Using the email about African letters below, answer these questions briefly.
(a) How much experience with computers do the people who will be doing the typing have?
(b) What job title appears under Andrew Cunningham's name in the signature?
(c) To which list was John Hudson's original message addressed?
*** Opening of SUPPLIED TEXT ***
Re: African letters (Was: A basic question on encoding Latin

From: Andrew Cunningham (andjc@ozemail.com.au)
Date: Sat Sep 25 1999 - 21:17:09 EDT


Thanks John,

I was aware of those characters ... just not sure whether to treat them as
variant glyphs or separate characters.

and yes the private use area could be used for for the additional two
characters (with diacritics) .. i'd started playing around with that idea
... not ideal, but workable ... dependent on the software and ime's being
used ...

i can throw something together for my own use ... but the actual people who
will be typing the material have medium to minimal levels of experience with
computers ... whatever input method I end up using will have to be fairly
transparent ... and simple to switch to and from ...

since i'm not a typographer .. any font solution I'm likely to come up with
will be crude at the best ...

Cha`o

Andrew Cunningham
Information Systems Librarian
Maribyrnong Library Services

andjc@ozemail.com.au

----- Original Message -----
From: John Hudson <tiro@tiro.com>
To: Unicode List <unicode@unicode.org>
Sent: Sunday, 26 September 1999 4:10
Subject: African letters (Was: A basic question on encoding Latin

> At 08:32 AM 25-09-99 -0700, Andrew Cunningham wrote:
>
> >U+0254 LATIN SMALL LETTER OPEN 0
>
> >There is an uppercase version of this character ... U+0186 .. but from
what
> >I understand the Dinka character is subtly different
>
> I would consider this to be a glyph variant. That is, you can legitimately
> encode a Dinka form of the uppercase open O as U+0254.
*** Close of SUPPLIED TEXT ***
*** Opening of SOURCE DATA ***
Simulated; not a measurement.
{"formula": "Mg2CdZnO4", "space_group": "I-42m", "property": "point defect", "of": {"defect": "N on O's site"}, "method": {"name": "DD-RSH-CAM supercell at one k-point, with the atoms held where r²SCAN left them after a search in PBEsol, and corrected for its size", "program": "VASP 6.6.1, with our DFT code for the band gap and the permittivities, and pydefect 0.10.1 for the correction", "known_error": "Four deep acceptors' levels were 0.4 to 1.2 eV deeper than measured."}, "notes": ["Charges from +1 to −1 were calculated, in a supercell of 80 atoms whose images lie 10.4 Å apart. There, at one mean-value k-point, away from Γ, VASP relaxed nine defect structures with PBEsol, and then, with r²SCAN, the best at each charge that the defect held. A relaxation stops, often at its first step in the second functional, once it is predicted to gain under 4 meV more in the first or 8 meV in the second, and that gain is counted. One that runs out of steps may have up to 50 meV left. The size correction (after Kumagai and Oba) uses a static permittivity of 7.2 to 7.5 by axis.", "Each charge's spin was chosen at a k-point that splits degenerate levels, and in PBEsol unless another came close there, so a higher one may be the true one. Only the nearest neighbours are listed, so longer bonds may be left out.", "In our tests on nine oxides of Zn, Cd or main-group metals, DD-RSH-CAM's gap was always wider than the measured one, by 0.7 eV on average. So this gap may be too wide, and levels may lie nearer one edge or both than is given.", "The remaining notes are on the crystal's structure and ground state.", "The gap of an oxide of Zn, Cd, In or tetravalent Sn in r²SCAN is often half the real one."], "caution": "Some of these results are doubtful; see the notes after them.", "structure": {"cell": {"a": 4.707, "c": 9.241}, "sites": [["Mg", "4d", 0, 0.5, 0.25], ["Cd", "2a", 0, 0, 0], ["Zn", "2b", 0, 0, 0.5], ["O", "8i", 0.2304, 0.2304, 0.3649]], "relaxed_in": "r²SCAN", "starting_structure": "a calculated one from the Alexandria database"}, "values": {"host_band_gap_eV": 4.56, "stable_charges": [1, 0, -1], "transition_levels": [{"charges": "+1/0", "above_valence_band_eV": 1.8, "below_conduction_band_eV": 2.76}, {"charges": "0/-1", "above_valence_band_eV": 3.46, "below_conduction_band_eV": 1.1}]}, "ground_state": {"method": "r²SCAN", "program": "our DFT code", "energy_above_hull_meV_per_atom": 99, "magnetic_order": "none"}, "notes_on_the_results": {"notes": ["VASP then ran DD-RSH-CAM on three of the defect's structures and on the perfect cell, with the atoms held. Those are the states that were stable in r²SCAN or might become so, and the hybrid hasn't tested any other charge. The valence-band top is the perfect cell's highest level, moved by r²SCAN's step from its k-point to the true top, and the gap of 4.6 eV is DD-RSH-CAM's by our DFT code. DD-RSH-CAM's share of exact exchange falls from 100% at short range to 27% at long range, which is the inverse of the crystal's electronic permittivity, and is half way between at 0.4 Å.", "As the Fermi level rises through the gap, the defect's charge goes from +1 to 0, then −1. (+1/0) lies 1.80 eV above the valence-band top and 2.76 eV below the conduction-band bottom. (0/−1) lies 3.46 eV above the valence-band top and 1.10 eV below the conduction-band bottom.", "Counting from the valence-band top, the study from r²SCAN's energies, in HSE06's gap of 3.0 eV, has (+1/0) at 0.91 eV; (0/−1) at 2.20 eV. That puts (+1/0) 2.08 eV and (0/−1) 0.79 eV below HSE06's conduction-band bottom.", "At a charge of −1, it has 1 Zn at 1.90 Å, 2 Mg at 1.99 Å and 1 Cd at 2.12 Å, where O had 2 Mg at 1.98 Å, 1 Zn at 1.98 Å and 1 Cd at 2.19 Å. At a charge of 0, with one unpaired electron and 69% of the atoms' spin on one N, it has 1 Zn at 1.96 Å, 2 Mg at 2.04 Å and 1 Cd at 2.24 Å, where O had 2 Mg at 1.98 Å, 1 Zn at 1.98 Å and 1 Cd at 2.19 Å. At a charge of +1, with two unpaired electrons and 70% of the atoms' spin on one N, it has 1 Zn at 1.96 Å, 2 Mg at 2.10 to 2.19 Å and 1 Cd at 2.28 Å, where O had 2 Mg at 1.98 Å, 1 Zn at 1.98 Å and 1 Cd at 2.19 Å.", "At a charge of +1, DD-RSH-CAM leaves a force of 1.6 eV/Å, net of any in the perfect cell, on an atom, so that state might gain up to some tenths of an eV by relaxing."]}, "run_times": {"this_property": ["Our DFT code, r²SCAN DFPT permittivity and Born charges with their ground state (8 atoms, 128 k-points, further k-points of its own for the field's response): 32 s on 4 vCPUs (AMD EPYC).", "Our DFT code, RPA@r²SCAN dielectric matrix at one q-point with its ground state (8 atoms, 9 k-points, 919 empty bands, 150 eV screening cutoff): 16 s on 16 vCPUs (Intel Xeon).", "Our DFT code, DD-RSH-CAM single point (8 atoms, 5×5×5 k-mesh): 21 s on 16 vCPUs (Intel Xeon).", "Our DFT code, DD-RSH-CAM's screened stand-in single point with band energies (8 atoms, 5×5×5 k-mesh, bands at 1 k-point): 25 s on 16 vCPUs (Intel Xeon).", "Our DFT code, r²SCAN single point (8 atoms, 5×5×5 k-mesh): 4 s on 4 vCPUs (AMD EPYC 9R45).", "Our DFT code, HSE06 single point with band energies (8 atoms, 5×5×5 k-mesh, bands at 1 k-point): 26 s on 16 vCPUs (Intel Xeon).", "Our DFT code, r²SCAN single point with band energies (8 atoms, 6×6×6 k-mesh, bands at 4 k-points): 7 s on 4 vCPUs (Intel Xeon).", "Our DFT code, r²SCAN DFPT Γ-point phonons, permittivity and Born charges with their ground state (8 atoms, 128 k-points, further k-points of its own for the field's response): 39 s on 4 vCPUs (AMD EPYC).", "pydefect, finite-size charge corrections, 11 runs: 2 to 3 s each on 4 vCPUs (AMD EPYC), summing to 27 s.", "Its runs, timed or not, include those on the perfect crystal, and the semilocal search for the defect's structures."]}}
*** Close of SOURCE DATA ***
__RESPONSE TO THE TASK__
(a) Medium to minimal levels of experience.
(b) Information Systems Librarian.
(c) The Unicode List.